Every day Poets & Writers Magazine scans the headlines—from publishing reports to academic announcements to literary dispatches—for all the news that creative writers need to know. Here are today’s stories:
“Hope locates itself in the premises that we don’t know what will happen and that in the spaciousness of uncertainty is room to act. When you recognize uncertainty, you recognize that you may be able to influence the outcomes—you alone or you in concert with a few dozen or several million others. Hope is an embrace of the unknown and the unknowable, an alternative to the certainty of both optimists and pessimists…. It is the belief that what we do matters even though how and when it may matter, who and what it may impact, are not things we can know beforehand.” Rebecca Solnit writes about what it means to hope during disillusioning and dark times. (Guardian)
For all the readers stumped by James Joyce’s Ulysses, a bevy of recent apps, podcasts, and websites are here to help decode the modernist masterpiece. One website offers a graphic adaptation of the novel; another app, “He Liked Thick Word Soup,” invites players to untangle sentences from the book; and one filmmaker is even adapting part of the novel into a virtual-reality film. (New York Times)
Speaking of augmented and virtual reality—multiple bookstores have reported increased foot traffic, and possibly sales, from people playing Pokémon Go. (Publishers Weekly)
In other bookstore news, Annie Correal looks into the book quiz that all prospective employees at the Strand, New York City’s largest independent bookstore, must take to be hired. The bookstore, which employs around two hundred people, receives approximately sixty job applications each week. (New York Times)
Bernie Sanders will publish a book with St. Martin Press. “Our Revolution: A Future to Believe In” will be released on November 15, one week after the general presidential election. (GalleyCat)
Meanwhile, Alexander Nazaryan contemplates Robert Frost’s poem “Mending Wall” in relation to Donald Trump’s presidential campaign and his promises to build a wall on the U.S.–Mexico border. The speaker in Frost’s poem says, “Before I built a wall I’d ask to know / What I was walling in or walling out, / And to whom I was like to give offense.” (Los Angeles Times)

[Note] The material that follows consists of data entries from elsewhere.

{"compound": "AlTaWO7", "space_group": "Pnna", "method": "ML-r2SCAN+rVV10", "mass per unit volume [g/cm3]": 7.2}
{"compound": "(100) Ba3Ga6O11F2 surface", "space_group": "P21", "method": "ML-r²SCAN", "ESS − EV (filled surface states) [eV]": 0.38}
{"compound": "LaNiBi", "space_group": "F-43m", "method": "ML-r²SCAN", "αel [Å³ per formula unit]": 16}
{"compound": "Sr2BN2Cl", "space_group": "P21/m", "system": "(001) surface", "method": "ML-r²SCAN", "ESS − EV (filled surface states) [eV]": 0.24}
{"compound": "Y5MoC3", "space_group": "P3m1", "method": "ML-r²SCAN", "total density of states (TDOS) at EF [per eV per atom]": 0.46}
{"compound": "Zr7Al2CuSi2Ag4", "space_group": "R3m", "method": "ML-r²SCAN", "magnetic moment [μB/atom]": 0.00}
{"compound": "Sc2PdAl3", "space_group": "Fm-3", "method": "ML-r²SCAN", "Im ε_inter at ħω = 0.75 eV": 45}
{"compound": "Mg8Al40Fe7Ag", "space_group": "I4/mmm", "method": "ML-r²SCAN", "elastic constant C33 [GPa]": 158}
{"compound": "Ca2ZnCl6", "space_group": "P-31m", "method": "ML-r2SCAN with spin–orbit coupling", "electronic band gap at the r2SCAN+SOC level [eV]": 5.1}
{"compound": "Ag2ZrBr6", "space_group": "P21/c", "method": "ML-r2SCAN+rVV10 shifted to the HSE06 gap", "refractive index in the long-wavelength limit": 2.1}
{"compound": "V3PN2", "space_group": "P63/mmc", "method": "ML-r²SCAN", "vibrational Helmholtz energy A_vib at 100 K [meV/atom]": 66}
{"compound": "Mn2CoSbO6", "space_group": "P21/c", "system": "at 300 K", "method": "ML-r2SCAN+U", "percentage of lattice thermal conductivity from wave-like tunnelling": 16}
{"compound": "CaErAuGe3", "space_group": "Fmmm", "method": "ML-r²SCAN", "Im ε_inter at ħω = 5 eV": 7.6}
{"compound": "Ca16V7Hg7As7Pd42", "space_group": "R-3m", "method": "ML-r²SCAN", "reflectivity for light of wavelength 633 nm [%]": 56}
{"compound": "Hf5Si2Bi", "space_group": "I4/mcm", "method": "ML-r²SCAN", "abs. cross section per particle volume (small sphere in water, 400–700 nm) [μm²/μm³]": 14}
{"compound": "Zr2AlSn3", "space_group": "Amm2", "method": "ML-r²SCAN", "resistivity–mean free path product (ρλ) [×10⁻¹⁶ Ω m²]": 27}
{"compound": "Ag(001) deposited on TaSi2(10−11)", "method": "ML-r2SCAN+rVV10", "remark": "this method failed a lab check", "effective work of adhesion min(W_sep, 2γ_metal) [J m-2]": 2.3}
{"compound": "LaYIr", "space_group": "P4/nmm", "method": "ML-r²SCAN", "reflectivity for light of wavelength 633 nm [%]": 47}
{"compound": "B3BiTe6", "space_group": "P21/m", "method": "ML-r2SCAN+rVV10", "estimated aV (lowest direct gap) [eV]": 0.4}
{"compound": "K2BaMnMo2O8", "space_group": "P-3m1", "method": "ML-r2SCAN+U", "transverse elastic wave velocity vt [km s⁻¹]": 2.8}
{"compound": "Bi2AsP", "space_group": "R3m", "method": "ML-r2SCAN+rVV10", "reflectivity for light of wavelength 650 nm [%]": 50}
{"compound": "Ca2GaZn3", "space_group": "Cm", "method": "ML-r²SCAN", "bulk modulus B [GPa]": 51}
{"compound": "YSmCS", "space_group": "P63mc", "method": "ML-HSE", "remark": "4f levels left out", "estimated band gap in the presence of spin-orbit coupling [eV]": 0.5}
{"compound": "LaScO3", "space_group": "R3c", "system": "(10-10) surface, from the bulk band edges", "method": "ML-r²SCAN", "E_vac − E_CBM [eV]": 1.2}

Estimates, from a fitted model

Columns: ML-estimated fusion temperature [K]; ML-estimated bulk modulus K [GPa]; ML-estimated atomic volume [Å³]; ML-estimated Debye θ [kelvins]; ML-estimated thermal conductivity k [W/mK]
ScCd₂ | 1304, 72, 21, 260, 32.0
Si2Ru | 1839, 199, 13.8, 600, 16.8
Sr₆Zr₂Si₅ | 1584, 47.6, 28, 280, 1.90
Yb₂Ni (Pnma, No. 62) | 899, 42.1, 25, 160, 3.30
KSrF3 | 1372, 43.7, 18.8, 340, 3.16
Ho₂Pt (I4/mcm, No. 140) | 1787, 85, 24, 190, 5.8
Eu₃Hg₃Ge₃TeO₁₅ | 1380, 107, 14.4, 290, 1.89
Rb3ZnBr5 | 785, 12.3, 36, 130, 0.65
Cs₂LiBr₃ | 780, 16.0, 35, 150, 0.54
Rb₃MnF₅ | 1025, 37.7, 19.1, 270, 1.35
Zn₃Bi₂Se₂ | 1003, 48.4, 26, 190, 1.34
Cu₄S₃ | 1084, 87, 16.0, 280, 2.40
Gd₆Os₂Cd | 1318, 62, 26, 190, 4.68
TaMn5 | 1665, 147, 13.0, 400, 9.9
GdAl | 1540, 60, 24, 280, 10.5
Cd₁₃Tl (Fm3̄c, No. 226) | 560, 48.2, 22, 170, 39.5
R-3m Tm2Cd17 | 914, 61, 22, 210, 33.5
EuCdSiS₄ (Ama2, No. 40) | 1343, 46.4, 23, 250, 1.36
La₆W₈O₃₃ | 1463, 67, 14.7, 280, 2.13
Lu₂CdTeO₆ | 1637, 104, 13.9, 310, 1.39
IF | 352, 11.7, 25, 140, 1.21
FeSBr | 908, 21.6, 22, 210, 4.67
Ce5Si4 | 1595, 61, 26, 250, 1.44
Li2MgSi5O12 | 1400, 89, 11.8, 640, 2.87
EuAl₃ | 1407, 60, 21, 340, 15.6
Sb₂Rh₃Te₂ | 1323, 102, 21, 240, 9.4
Rb₂Gd₆C₃I₆Cl₂ | 1253, 28.6, 30, 170, 0.94
MoI₂O₆ | 764, 36.4, 15.6, 240, 2.12
Ce₂Pr | 947, 23.7, 34, 140, 7.6
Pd₀.₉₃Se₀.₀₇ | 1528, 181, 14.9, 250, 25.6
B₃AgTe₅ | 1003, 40.4, 23, 200, 2.82
Ag₂CdSiSe₄ | 1115, 52, 25, 180, 0.430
{"formula": "Ba2La3Ga5", "sg": "Ibam, orthorhombic", "xc": "ML-r²SCAN", "ΔHf [eV atom⁻¹]": -0.6}
{"formula": "Zr3SbS4O17F5", "sg": "P-1, triclinic", "xc": "ML-GW (G0W0@HSE06)", "estimated Eg [eV]": 7.4}
{"formula": "amorphous gallium-germanium-arsenic-tellurium (14 at.% Ga, 11 at.% Ge, 48 at.% As and 27 at.% Te)", "xc": "an ML model of a learned potential", "ρ_mass [g cm⁻³]": 5.0}
{"formula": "PdSe(001)/InGaZnO4(11-20)", "xc": "ML-r2SCAN+rVV10 with HSE06 band edges", "valence-band offset (PdSe minus InGaZnO4) [eV]": 1.4}
{"formula": "GaBF6", "sg": "P-31m, trigonal", "xc": "ML-r2SCAN+rVV10", "estimated Eg [eV]": 7.0}
{"formula": "F-43m AlAs(110) on Pmc21 InGaN2(010) [wurtzite (10-10)]", "xc": "ML-r2SCAN+rVV10 with HSE06 band edges", "valence-band offset (AlAs minus InGaN2) [eV]": 0.8}
{"formula": "YTi2Rh3", "sg": "P4/mmm, tetragonal", "xc": "ML-r²SCAN", "bulk modulus B0 [GPa]": 157}
{"formula": "amorphous Zn22Ge19Se59", "xc": "ML-r2SCAN+rVV10", "remark": "a learned potential made the glass", "modulus of elasticity in tension [GPa]": 26}
{"formula": "Ti5Ru6Al(100)", "sg": "Immm, orthorhombic", "xc": "ML-r²SCAN", "electron work function [eV]": 4.6}
{"formula": "ordered BiCd0.5Zn0.5O2Cl", "sg": "Pm, monoclinic", "xc": "ML-r2SCAN and HSE06", "low-frequency dielectric constant": 17}
{"formula": "SiGe(110) contacted by VSb2", "xc": "ML-r²SCAN", "energy per unit interface area [J/m^2]": 0.9}
{"formula": "CaMg2AgY4", "sg": "R-3m, rhombohedral", "xc": "ML-r²SCAN", "plasma frequency [eV]": 2.6}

Crystal & Symmetry & Theory & Formation energy [eV per atom] \\
\hline
Ce2RhH3 & C2/m, no. 12 & ML-DFT (r2SCAN) & -0.64 \\
CaAs2O6 & P6_3/mcm, no. 193 & ML-DFT (r2SCAN) & -1.94 \\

Predictions of a model fitted to DFT (not first-principles results)

ML-r2SCAN predicts that Fe₇₃B₁₄Co₁₃ metallic glass (remark: a learned potential made the glass) has a bond length (mean) of 2.502 Å.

{"formula": "Ca3ZnGa2Te4S3", "sg": "P-43m", "case": "Te on Zn's site, in the growth that favours it most", "xc": "ML-r2SCAN+rVV10 with HSE06 band edges", "remark": "further charges may be stable", "formation energy with Fermi level at valence band top (charge +2) [eV]": 0.3}
{"formula": "RbK2Cu3As2", "sg": "R-3m", "case": "at 300 K", "xc": "ML-r²SCAN", "lattice thermal conductivity [W/(m K)]": 0.9}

Zn2Au2MgSr (No. 164) was studied in ML-r²SCAN, where its interband part of Im ε(ω) at a photon energy of 0.5 eV equals 38.3.

CPtRuAl (No. 216) was studied in ML-r²SCAN, where its interband part of Im ε(ω) at a photon energy of 0.5 eV equals 29.6.

MoTiSb (No. 70) was studied in ML-r²SCAN, where its interband part of Im ε(ω) at a photon energy of 0.5 eV equals 50.

Within ML-r2SCAN+rVV10, CuEu2Sb2 (No. 12) is found to have an interband part of Im ε(ω) at a photon energy of 0.5 eV of 18.2.

Ge7Pb2 (No. 164) was studied in ML-r²SCAN, where its interband part of Im ε(ω) at a photon energy of 0.5 eV equals 11.2.

Within ML-r²SCAN, AlZnPdRh (No. 47) is found to have an interband part of Im ε(ω) at a photon energy of 0.5 eV of 30.6.

Within ML-r²SCAN, Pt4InAu3Sr2 (No. 115) is found to have an interband part of Im ε(ω) at a photon energy of 0.5 eV of 59.

Within ML-r²SCAN, VNi2Mo (No. 119) is found to have an interband part of Im ε(ω) at a photon energy of 0.5 eV of 77.

Within ML-r²SCAN, ZnCoGe4 (No. 72) is found to have an interband part of Im ε(ω) at a photon energy of 0.5 eV of 44.8.

Ga4Mg2Sr3 (No. 12) was studied in ML-r²SCAN, where its interband part of Im ε(ω) at a photon energy of 0.5 eV equals 43.9.

Within ML-r2SCAN+rVV10, Co2SbTe2 (P63/mmc) is found to have an interband part of Im ε(ω) at a photon energy of 0.5 eV of 44.3.

Within ML-r²SCAN, AlAuEr (No. 62) is found to have an interband part of Im ε(ω) at a photon energy of 0.5 eV of 49.

Ti5Se8 (No. 12) was studied in ML-r²SCAN, where its interband part of Im ε(ω) at a photon energy of 0.5 eV equals 25.2.

Within ML-r2SCAN+rVV10, Nb2SbO6 (No. 12) is found to have an interband part of Im ε(ω) at a photon energy of 0.5 eV of 3.66.

Within ML-r²SCAN, MgPdFeGa (F-43m) is found to have an interband part of Im ε(ω) at a photon energy of 0.5 eV of 64.

SnAu2AgBa (No. 119) was studied in ML-r²SCAN, where its interband part of Im ε(ω) at a photon energy of 0.5 eV equals 42.6.

Within ML-r²SCAN, Ba5Mg6Zn4Pt3Au (P63/mmc) is found to have an interband part of Im ε(ω) at a photon energy of 0.5 eV of 78.

AgSr2Si3 (No. 69) was studied in ML-r²SCAN, where its interband part of Im ε(ω) at a photon energy of 0.5 eV equals 17.1.

Within ML-r²SCAN, Mg6LaCa (No. 38) is found to have an interband part of Im ε(ω) at a photon energy of 0.5 eV of 103.

Cs3Cu8Se6 (C2/m) was studied in ML-r²SCAN, where its interband part of Im ε(ω) at a photon energy of 0.5 eV equals 2.79.

Au2Cu9Si (No. 123) was studied in ML-r²SCAN, where its interband part of Im ε(ω) at a photon energy of 0.5 eV equals 110.

RuSc4C2As (No. 187) was studied in ML-r²SCAN, where its interband part of Im ε(ω) at a photon energy of 0.5 eV equals 24.8.

Zn2CuSr (No. 166) was studied in ML-r²SCAN, where its interband part of Im ε(ω) at a photon energy of 0.5 eV equals 42.8.

Within ML-r²SCAN, Sn4Cu9Lu2Sr3 (No. 12) is found to have an interband part of Im ε(ω) at a photon energy of 0.5 eV of 51.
{"formula": "zinc vanadium oxide (ZnV4O11)", "sg": "P21/c", "xc": "ML-r2SCAN shifted to the HSE06 gap", "birefringence at 589 nm": 0.16}
{"formula": "lead indium iodide (PbInI3)", "sg": "R-3", "xc": "ML-r2SCAN+rVV10 shifted to the HSE06 gap", "birefringence at 589 nm": 0.08}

Surrogate-model predictions for known or invented materials (not simulated directly)

[ML-r2SCAN with HSE06 band edges] V3Pt/4H-SiC(000-1) stack (remark: this method failed a lab check): electron barrier = 1.24 eV
[ML-HSE06] Ba3 Lu2 O9 Tc1 (P-3m1): predicted band gap = 1.25 eV
[ML-r2SCAN] B3 C2 Li2 N1 (Cmcm): shear modulus = 117 GPa
[ML-GW (G0W0 from r2SCAN)] Ca1 Ge2 Mg1 O6 (R3): predicted band gap = 6.09 eV
[ML-r2SCAN and r2SCAN+rVV10] Ag10 Ba2 Ge5 S20 Sr3 (I222): static permittivity = 12.6
[ML-r2SCAN] Mg2MnBr6 (P-31m): predicted band gap = 3.71 eV
[ML-r2SCAN] Ca2 Pd2 Sc1 (P4/mbm): plasma frequency = 2.84 eV
[ML-r2SCAN+rVV10] Ac1 Bi21 Sb9 (Pmc21): predicted band gap = 0.00 eV
[ML-r2SCAN] Cu1 Ge1 Ru5 V3 (Pca21): plasma frequency = 2.55 eV
[ML-r2SCAN] K1 Na3 O12 Pa4 (Im-3): hole mass = 1.49 m_e
[an ML model of the study of adsorption in HSE06 (starting from r2SCAN's structures)] (10-14)-oriented Pa2 Pt3 Zr1 surface (P-3m1): adsorption energy of H by HSE06 = -0.73 eV
[ML-r2SCAN+rVV10] MgSiPt2 (I-42d): predicted band gap = 0.00 eV
[ML-r2SCAN] CsYCu2OI4 (Pmma): static permittivity = 8.2
[ML-r2SCAN] (101)-oriented S4 Sc8 Se3 surface (C2/m): surface energy = 0.66 J/m2
[ML-r2SCAN+D3] amorphous S0.39As0.23Ge0.23Sb0.15 (remark: a learned potential made the glass): predicted gap without tail states = 1.47 eV
[ML-r2SCAN with HSE06 band edges] molybdenum phosphide/Cd2SeTe(001) stack (remark: this method failed a lab check): electron barrier = 0.13 eV
[ML-r2SCAN] F6 Li1 Pb1 Tl1 (P312): energy of formation = -2.48 eV/atom
[ML-r2SCAN with HSE06 band edges] Ba1 Ge1 O9 Si3 (P-6c2), antisite Si on the Ge sublattice (SiGe) (remark: further charges may be stable): transition level above valence band (+1/0) = 0.81 eV
[ML-r2SCAN+rVV10 with HSE06 band edges] ZrW2(110) (Fd-3m)/copper germanium selenide (010) (Cc) stack (remark: this method failed a lab check): electron barrier = -0.05 eV
[ML-r2SCAN+rVV10 with HSE06 band edges] 1L tin disulfide in contact with PtTe (remark: this method failed a lab check): electron barrier = 0.26 eV
[ML-r2SCAN with hybrid band edges] a-Lu0.8La0.2O1.5–gallium nitride interface (remark: a learned potential made the glass; this method failed a lab check): electron barrier = 1.45 eV
[ML-r2SCAN+rVV10 with HSE06 band edges] R-3c NdAlO3(01-12) on P63mc GaN(11-20) (remark: 4f levels left out): valence offset (film less substrate) = -0.87 eV
[ML-HSE06] Cr2 Cu1 La1 O8 (P-1): static permittivity = 12.6
[ML-r2SCAN+rVV10] amorphous Ge38Sb8Se37Te17 (remark: a learned potential made the glass): formation energy = -0.07 eV/atom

“At times, Tsiang seemed, like his fictional creation, a mere ‘nut,’ alone in the streets. But the American epic of his own life would become far stranger than anything he dreamed up in his novels, taking him from the streets of New York to an Ellis Island detention hall, to Hollywood, and, finally, to a file buried deep in the archives of the F.B.I.” Hua Hsu profiles the actor and writer H. T. Tsiang, who immigrated to America from China in 1899 and self-published a number of books. (New Yorker)
T Magazine has published portions of an e-mail correspondence between actress Natalie Portman and author Jonathan Safran Foer, the latter who will publish his third novel, Here I Am, in September.